[What you should do] Could you print every record exactly as it stands?

[Input data]
Computed values

Compound & Symmetry & System & Functional & Remark & Result \\
\hline
(110)-oriented CaYPt$_2$ surface & #123 & 7.3 Å thick layer & vdW-DF-C09 & doubtful & electronic density of states near the Fermi level (within about 0.2 eV) 0.565 states/eV per atom \\
Mg$_3$AgCu$_2$ & #123 & - & TASK & - & electronic density of states near the Fermi level (within about 0.2 eV) 0.286 states/eV per atom \\
Ta$_4$PtNi & - & (101)-oriented slab, t ≈ 8 Å, outermost Ni atoms replaced with Co & hybrid DFT (HSE06) & - & electronic density of states near the Fermi level (within about 0.2 eV) 0.655 states/eV per atom \\
VCuAl & - & (001)-oriented slab, t ≈ 8 Å, outermost Cu atoms replaced with Au & DFT (r2SCAN) & - & electronic density of states near the Fermi level (within about 0.2 eV) 0.664 states/eV per atom \\
LaCrAs$_2$ & - & (11$\bar{2}$0)-oriented slab, ~8 Å thick, indexed on the ordered crystal's axes & DFT (r2SCAN) & - & electronic density of states near the Fermi level (within about 0.2 eV) 0.317 states/eV per atom; spin polarisation near the Fermi level 50.39 %; largest on-site spin moment 3.404 μB \\
(0001)-oriented D019 La$_3$Al surface & - & 5.4 Å thick layer & DFT (r2SCAN) & - & electronic density of states near the Fermi level (within about 0.2 eV) 1.244 states/eV per atom \\
(110)-oriented Ti$_5$Ni$_3$ surface & #123 & 10.5 Å thick layer & DFT (r2SCAN) & - & electronic density of states near the Fermi level (within about 0.2 eV) 1.065 states/eV per atom \\
(010)-oriented Au$_2$Ag$_3$ surface & #43 & 10.5 Å thick layer & hybrid DFT (HSE06) & doubtful: a label or description may not fit the structure that was computed & electronic density of states near the Fermi level (within about 0.2 eV) 0.241 states/eV per atom \\
(11$\bar{2}$0)-oriented Co$_2$PdNi surface & #187 & 3.8 Å thick layer & hybrid DFT (HSE06) & doubtful: the cells may be in different spin or electronic states, so their differences needn't come from the stated change & electronic density of states near the Fermi level (within about 0.2 eV) 0.229 states/eV per atom; spin polarisation near the Fermi level -7.92 %; largest on-site spin moment 2.292 μB \\
(010)-oriented Sc$_5$TiAs$_6$ surface & #12 & 5.7 Å thick layer & hybrid DFT (HSE06) & - & electronic density of states near the Fermi level (within about 0.2 eV) 0.390 states/eV per atom \\
(110)-oriented RuRhAlSi surface & #216 & 4.2 Å thick layer & HSE12s & doubtful & electronic density of states near the Fermi level (within about 0.2 eV) 0.393 states/eV per atom \\
AuCuSnBi & P3m1 & (11-20) surface, 6.5 Å film & DFT (LDA) & - & electronic density of states near the Fermi level (within about 0.2 eV) 0.513 states/eV per atom \\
Calculated properties

formula	space group	case	functional	volume [Å³/atom]	expt.
L12 Al₃Y	Pm-3m	-	LDA	18	-
GaAl₃O₆	Pc	+1% uniaxial strain along [010]	PET-OMat-S (machine-learned potential)	9	-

[Response below]
Computed values

Compound & Symmetry & System & Functional & Remark & Result \\
\hline
(110)-oriented CaYPt$_2$ surface & #123 & 7.3 Å thick layer & vdW-DF-C09 & doubtful & electronic density of states near the Fermi level (within about 0.2 eV) 0.565 states/eV per atom \\
Mg$_3$AgCu$_2$ & #123 & - & TASK & - & electronic density of states near the Fermi level (within about 0.2 eV) 0.286 states/eV per atom \\
Ta$_4$PtNi & - & (101)-oriented slab, t ≈ 8 Å, outermost Ni atoms replaced with Co & hybrid DFT (HSE06) & - & electronic density of states near the Fermi level (within about 0.2 eV) 0.655 states/eV per atom \\
VCuAl & - & (001)-oriented slab, t ≈ 8 Å, outermost Cu atoms replaced with Au & DFT (r2SCAN) & - & electronic density of states near the Fermi level (within about 0.2 eV) 0.664 states/eV per atom \\
LaCrAs$_2$ & - & (11$\bar{2}$0)-oriented slab, ~8 Å thick, indexed on the ordered crystal's axes & DFT (r2SCAN) & - & electronic density of states near the Fermi level (within about 0.2 eV) 0.317 states/eV per atom; spin polarisation near the Fermi level 50.39 %; largest on-site spin moment 3.404 μB \\
(0001)-oriented D019 La$_3$Al surface & - & 5.4 Å thick layer & DFT (r2SCAN) & - & electronic density of states near the Fermi level (within about 0.2 eV) 1.244 states/eV per atom \\
(110)-oriented Ti$_5$Ni$_3$ surface & #123 & 10.5 Å thick layer & DFT (r2SCAN) & - & electronic density of states near the Fermi level (within about 0.2 eV) 1.065 states/eV per atom \\
(010)-oriented Au$_2$Ag$_3$ surface & #43 & 10.5 Å thick layer & hybrid DFT (HSE06) & doubtful: a label or description may not fit the structure that was computed & electronic density of states near the Fermi level (within about 0.2 eV) 0.241 states/eV per atom \\
(11$\bar{2}$0)-oriented Co$_2$PdNi surface & #187 & 3.8 Å thick layer & hybrid DFT (HSE06) & doubtful: the cells may be in different spin or electronic states, so their differences needn't come from the stated change & electronic density of states near the Fermi level (within about 0.2 eV) 0.229 states/eV per atom; spin polarisation near the Fermi level -7.92 %; largest on-site spin moment 2.292 μB \\
(010)-oriented Sc$_5$TiAs$_6$ surface & #12 & 5.7 Å thick layer & hybrid DFT (HSE06) & - & electronic density of states near the Fermi level (within about 0.2 eV) 0.390 states/eV per atom \\
(110)-oriented RuRhAlSi surface & #216 & 4.2 Å thick layer & HSE12s & doubtful & electronic density of states near the Fermi level (within about 0.2 eV) 0.393 states/eV per atom \\
AuCuSnBi & P3m1 & (11-20) surface, 6.5 Å film & DFT (LDA) & - & electronic density of states near the Fermi level (within about 0.2 eV) 0.513 states/eV per atom \\
Calculated properties

formula	space group	case	functional	volume [Å³/atom]	expt.
L12 Al₃Y	Pm-3m	-	LDA	18	-
GaAl₃O₆	Pc	+1% uniaxial strain along [010]	PET-OMat-S (machine-learned potential)	9	-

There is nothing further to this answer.